A bit of a break after Wembley was a good thing for all involved I think. People needed a rest, if just for a couple of days as events like that are very draining. It’s fine if you do what I do, as a commentator you really only have to worry about yourself, but everyone involved on the production side just has so much detail to attend to that a period of decompression is pretty crucial. And not having a show the very next week I think also avoided that “morning after the night before” kind of feeling that would have been hard to shake otherwise.
And so it was on to Birmingham and Kal Yafai’s first defence of the WBA super-flyweight title he won against Luis Concepcion in Manchester before Christmas.

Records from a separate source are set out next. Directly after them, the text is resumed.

* BaCaGeBi (Pmmm, No. 47): DFT-r2SCAN formation energy per atom -0.61 eV atom⁻¹
* TlPdTiLi (F-43m, No. 216): PET-OMAD-S (machine-learned potential) formation energy per atom -0.32 eV atom⁻¹
* Sr4Mg2Sb3As (Cm): LAK (remark: doubtful: it includes the strain energy of another functional's geometry) formation energy per atom -1.01 eV atom⁻¹
* CsLiH4N2 (Pm): PET-OMAD-S (machine-learned potential) formation energy per atom -0.43 eV atom⁻¹
* barium molybdate (P2_1/m, No. 11): DFT-PBEsol formation energy per atom -2.59 eV atom⁻¹; vs experimental value: BaMoO4 (I41/a): formation enthalpy -372.4 kcal/mol (298 K)
* HfRuCu4 (F-43m): DFT-r2SCAN formation energy per atom -0.13 eV atom⁻¹
* B4PAs2Sb (Pmm2, No. 25): PBEsol+D3(BJ) formation energy per atom 0.02 eV atom⁻¹
* AlAu2Ta (P6_3/mmc, No. 194): DFT-PBEsol formation energy per atom -0.05 eV atom⁻¹
* ZrInLiSe3 (P2_1/m, No. 11): optB88-vdW (remark: doubtful: it includes the strain energy of another functional's geometry) formation energy per atom -1.10 eV atom⁻¹
* CdMgTeS (Cm, No. 8): r²SCAN+D3(BJ) (remark: doubtful: it includes the strain energy of another functional's geometry) formation energy per atom -1.02 eV atom⁻¹
* GaScMg3O6 (R3m, No. 160): DFT-HSE06 (remark: doubtful: it includes the strain energy of another functional's geometry) formation energy per atom -2.83 eV atom⁻¹
* ZnSn2CdTe4 (C2/m, No. 12): r²SCAN+SOC (remark: doubtful: it includes the strain energy of another functional's geometry) formation energy per atom -0.27 eV atom⁻¹
* A15 Mo3Pt (Pm-3n): DFT-PBEsol formation energy per atom -0.12 eV atom⁻¹
* CsRb2Au3As2 (R-3m): DFT-HSE06 (remark: doubtful: it includes the strain energy of another functional's geometry) formation energy per atom -0.55 eV atom⁻¹
* CsRbK2CdAs2 (R3m): DFT-HSE06 formation energy per atom -0.46 eV atom⁻¹
* TaNbCu3Ru3 (P4mm): DFT-PBEsol formation energy per atom -0.04 eV atom⁻¹
* Hg2Cd2SSe2Te (Amm2, No. 38): TM (remark: doubtful: it includes the strain energy of another functional's geometry) formation energy per atom -0.27 eV atom⁻¹
* Ir2ZrSc (Cmmm, No. 65): MACE-MPA-0 (machine-learned potential) (remark: doubtful: it relaxed to a cell whose proportions differ from the given one's by over 8%) formation energy per atom -0.91 eV atom⁻¹
* In3As2S (P-3m1, No. 164): SevenNet-l3i5 (machine-learned potential) formation energy per atom -0.20 eV atom⁻¹
* Lu3CuO6 (P-1): SevenNet-l3i5 (machine-learned potential) formation energy per atom -2.88 eV atom⁻¹
* ZrTaGa (P4/nmm): DFT-PBEsol formation energy per atom -0.42 eV atom⁻¹
* Bi2In2S5 (P-3m1, No. 164): vdW-DF-C09 formation energy per atom -0.59 eV atom⁻¹
* Ag2V (P6/mmm, No. 191): DFT-HSE06 (remark: not the ground state; doubtful: it includes the strain energy of another functional's geometry) formation energy per atom 0.55 eV atom⁻¹
* In5PAs4 (I-4m2, No. 119): DFT-PBEsol formation energy per atom -0.19 eV atom⁻¹
* BaSb2O4 (R-3m, No. 166): r²SCAN+D3(BJ) formation energy per atom -1.78 eV atom⁻¹
* Li2NaSeCl (I4mm, No. 107): DFT (LDA) formation energy per atom -1.43 eV atom⁻¹
* CuNiSr2Sb2 (P-6m2, No. 187): DFT-PBEsol formation energy per atom -0.67 eV atom⁻¹
* SnCdBeSiP4 (I-4, No. 82): DFT-PBEsol formation energy per atom -0.17 eV atom⁻¹
* NaK2As (F-43m, No. 216): DFT-PBEsol formation energy per atom -0.32 eV atom⁻¹
* Pt3BaP (P4mm, No. 99): DFT-r2SCAN formation energy per atom -0.85 eV atom⁻¹
* cadmium metaborate (Cccm, No. 66): SCAN+rVV10 formation energy per atom -2.21 eV atom⁻¹
* SnAg2Ba (R-3m, No. 166): WC formation energy per atom -0.34 eV atom⁻¹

It was a voluntary defence and the opponent selected was Suguru Muranaka, not someone I knew a huge amount about and I didn’t emerge from Tuesday’s open workout at the Bullring any the wiser as the Japanese fighter hardly did anything in the ring at all. Some fighters do, some fighters don’t, it’s their choice.
The workout and Friday’s weigh-in, both at the same venue, were very well attended. I had to collect details of the corners and officials which is a job that requires a bit of strategy as fighters tend to pop up and disappear pretty quickly. Renald Garrido was on the card taking on Frankie Gavin and he wrote his team’s names down for me. One of them was given as Leven Alain. Nothing unusual in that I thought, I’d not heard of him but I couldn’t be expected to recognise the name of every French cornerman. But I had heard of him as it turned out because the gentleman in question wasn’t Leven Alain but Alan Levene. And he’s from Liverpool, the left bank of the Mersey rather than the left bank of the Seine. You have to be on your toes in boxing, always.